When you are inspecting your tack, you want your leather to remain supple - that is strong and flexible.  Your leather can remain supple with proper care, pH balanced cleaning, and appropriate conditioning!  You want your leather without cracks, no obvious stretching, no tears.  You should be able to twist, fold, unfold, and even pretzel knot your tack with ease.  Cracks and tiny tears are signs of damage, and even moderate stretching can indicate the need for replacement parts.

Here’s a handy list of things to look out for so that you never have a snapped billet, cheekpiece, rein, or other piece of critical tack fail at the most inopportune moment:

 PLACES TO INSPECT:

  1. All holes on your tack.  Most horses have their own girth and bridle, and every day we use the exact same settings, so those holes see more wear and stretching than the unused holes.  Undo the buckles of the bridle and check your billets that the holes are not stretching, starting to crack, or are otherwise deformed.  You may be able to alternate holes on a bridle or billets, or you have a spare bridle you can use for new parts.                                                                                        leather care
  2. Any folded leather.  If you are the only one that uses your saddle, chances are your stirrup leathers have “perma-fold” where the stirrup hangs.  Not to mention the never changing hole that the buckle rests in.  Both locations are prime suspects for damage.  You will need to unfold the stirrup leather to check for cracking and tears. You will also find folds around the bit, around the hardware of a halter, and even around the buckles of a bucking strap.  Undo all buckles and unfold the leather for a close look!      leather care                                 
  3. Any place that has stitching! This includes the billets, the leather halter parts that encase the hardware, and even the intersection of panels with the cantle at the rear of the saddle.  Don’t forget about keepers, often these tiny guys have one or two tiny stitches that can get worn out.

Task brief: According to the text on inspecting tack, what can even moderate stretching of the leather indicate?

Stored data:
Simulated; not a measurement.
{"formula": "Sn4As3", "space_group": "R-3m", "property": "the phonon spectrum, its stability, and the vibrational entropy and zero-point energy", "method": {"name": "harmonic phonons, starting from the crystal as relaxed in r²SCAN+rVV10", "program": "dft", "settings": {"functional": "r2SCAN"}, "run_in": "r²SCAN+rVV10", "by_quantity": ["standard entropy: r²SCAN+rVV10, harmonic, at 298 K", "heat capacity: r²SCAN+rVV10, harmonic, at constant volume, at 298 K", "highest phonon at Γ without LO–TO splitting: r²SCAN+rVV10, harmonic"], "in_general": "Force constants come from frozen waves, after relaxing the crystal again if the functional is another, and the LO–TO splitting from Born charges. Anharmonicity is left out, so a structure that heat keeps stable can have imaginary modes. Soft modes depend strongly on the cell, and therefore on the functional. Nine in ten simple crystals' entropies lie within 6% of measured ones (76 tests; CRC Handbook; Robie and Hemingway, 1995). The DFT code gives the forces and Born charges. Our own scripts find the force constants and frequencies at the calculated wavevectors. phonopy interpolates between them, and the scripts sum over its modes."}, "notes": ["Dispersion: every mode's frequency in cm⁻¹ along three lines from Γ, in the reciprocal axes of the conventional cell, up to the wave that doubles the primitive cell. A point with * is interpolated. On a superlattice under 10 Å across, a low mode with * can be off by half or more, as one was in HfVGe."], "values": {"has_no_imaginary_phonon_by_r²SCAN+rVV10": true, "lowest_optical_phonon_at_Γ_(negative_if_imaginary)_by_r²SCAN+rVV10_in_cm⁻¹": 47, "highest_phonon_at_Γ_without_the_LO_shift_by_r²SCAN+rVV10_in_cm⁻¹": 172, "lowest_phonon_among_the_waves_that_double_the_cell_(negative_if_imaginary)_by_r²SCAN+rVV10_in_cm⁻¹": 24, "most_imaginary_phonon_(negative_or_0_if_there_is_none)_by_r²SCAN+rVV10_in_cm⁻¹": 0, "top_of_the_phonon_spectrum_by_r²SCAN+rVV10_in_cm⁻¹": 172, "mean_phonon_frequency_by_r²SCAN+rVV10_in_cm⁻¹": 110, "ratio_of_the_lowest_phonon_gap's_upper_edge_to_its_lower_(1_if_there_is_no_gap)_by_r²SCAN+rVV10": 1, "zero-point_energy_by_r²SCAN+rVV10_in_meV_per_atom": 20.4, "vibrational_entropy_at_298_K_by_r²SCAN+rVV10_in_J/(K·mol_of_atoms)": 43.0, "harmonic_heat_capacity_at_298_K_by_r²SCAN+rVV10_in_J/(K·mol_of_atoms)": 24.3}, "structure": {"cell": {"a": 4.092, "c": 36.103}, "sites": [["Sn", "6c", 0, 0, 0.1357], ["Sn", "6c", 0, 0, 0.289], ["As", "3a", 0, 0, 0], ["As", "6c", 0, 0, 0.4297]], "relaxed_in": "r²SCAN+rVV10", "starting_structure": "a calculated one from the Materials Project"}, "notes_on_the_results": {"notes": ["Harmonic phonons with r²SCAN+rVV10, by frozen waves at 4 distinct wavevectors, interpolated by phonopy from a superlattice that is at least 8 Å across. The softest waves were calculated again with more k-points. The electrons are smeared by 0.15 eV, which weakens any anomaly that comes from the Fermi surface.", "Stability: no mode is imaginary at the wavevectors that were calculated, and the interpolation finds none between them, though it can miss a weak instability to a uniform strain.", "At Γ the optical modes are at 47 (×2), 57 (×2), 76, 85, 86 (×2), 115 (×2), 118, 137, 145 (×2), 158 (×2), 163 and 172 cm⁻¹. No mode elsewhere is higher.", "On the zone's boundary, where a wave doubles the cell, the lowest mode at each point is 24 cm⁻¹ at q = (0, 0, 3/2), 47 cm⁻¹ at q = (1/2, 0, 1/2) and 49 cm⁻¹ at q = (0, 1/2, 1). The softest has 82% of its kinetic energy on Sn and 18% on As, and moves the atoms mostly perpendicular to c. Sn moves furthest. Here q is in the reciprocal axes of the conventional cell.", "The spectrum has no gap wider than 6 cm⁻¹.", "The mean frequency is 110 cm⁻¹. By element it is 93 for Sn and 132 for As. At 298 K the root-mean-square displacement along one axis, averaged over all directions, is 0.102 Å for Sn and 0.094 Å for As. On a superlattice under 10 Å across they may be off by 5% or more, since it has few of the long waves on which they rest.", "The zero-point energy is 20.4 meV per atom, and the vibrational free energy, with it, is −54 meV per atom at 298 K, −218 at 600 K and −496 at 1000 K. At 298 K the entropy is 43.0 and the heat capacity at constant volume 24.3 J/(K·mol of atoms), which is 97% of 3R. These leave out anharmonicity, thermal expansion and the electrons' part.", "Along (ζ, 0, 0), ζ = 0: 0 (×3), 47 (×2), 57 (×2), 76, 85, 86 (×2), 115 (×2), 118, 137, 145 (×2), 158 (×2), 163, 172; ζ = 3/8*: 53, 53, 64, 71, 72, 76, 82, 83, 84, 92, 101, 126, 136, 138, 151, 153, 156, 156, 159, 163, 166; ζ = 3/4*: 51, 54, 60, 64, 67, 70, 74, 77, 84, 91, 96, 116, 132, 135, 141, 150, 154, 156, 158, 160, 162; ζ = 9/8*: 37, 37, 46, 49, 55, 61, 64, 71, 81, 84, 98, 121, 123, 128, 135, 149, 150, 154, 157, 162, 166; ζ = 3/2: 49, 57, 60, 69, 69, 78, 83, 88, 89, 93, 104, 132, 132, 135, 154, 155, 156, 158, 158, 164, 166.", "Along (ζ, ζ, 0), ζ = 0: as above; ζ = 1/6*: 59, 60, 66, 67, 68, 70, 71, 81, 89, 91, 96, 110, 134, 139, 143, 154, 154, 155, 156, 160, 163; ζ = 1/4*: 64, 69, 75, 75, 77, 78, 80, 83, 84, 96, 98, 114, 138, 147, 150, 153, 155, 158, 161, 163, 164; ζ = 1/3*: 69, 72, 75, 77 (×2), 78, 81, 92, 93, 96, 96, 109, 137, 149, 150, 153, 154, 161, 161, 165, 165; ζ = 1/2: 49, 57, 60, 69, 69, 78, 83, 88, 89, 93, 104, 132, 132, 135, 154, 155, 156, 158, 158, 164, 166.", "Along (0, 0, ζ), ζ = 0: as above; ζ = 3/8*: 8 (×2), 12, 45 (×2), 58 (×2), 73, 86 (×2), 88, 115 (×2), 120, 137, 146 (×2), 157 (×2), 163, 172; ζ = 3/4*: 16 (×2), 24, 43 (×2), 61 (×2), 66, 85 (×2), 95, 116 (×2), 125, 137, 147 (×2), 156 (×2), 163, 170; ζ = 9/8*: 21 (×2), 35, 40 (×2), 57, 63 (×2), 84 (×2), 101, 117 (×2), 130, 137, 148 (×2), 155 (×2), 163, 170; ζ = 3/2: 24 (×2), 38 (×2), 43, 50, 64 (×2), 84 (×2), 104, 118 (×2), 132, 137, 149 (×2), 154 (×2), 162, 169."]}, "run_times": {"this_calculation": ["r²SCAN+rVV10 single point (7 atoms, 784 k-points): 58 s on 4 vCPUs (Intel Xeon).", "r²SCAN+rVV10 single point, 33 runs: from 17 s (7 atoms, 2,704 k-points) to 4.4 min (14 atoms, 392 k-points) on 16 vCPUs, summing to 35 min.", "phonopy, phonon spectrum and thermal properties from given force constants (7 atoms): 1 s on 4 vCPUs (AMD EPYC).", "phonopy, phonon dispersion from given force constants (7 atoms): 1 s on 4 vCPUs (AMD EPYC).", "Together these used 9.4 vCPU-hours."]}}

Problem solution: The need for replacement parts.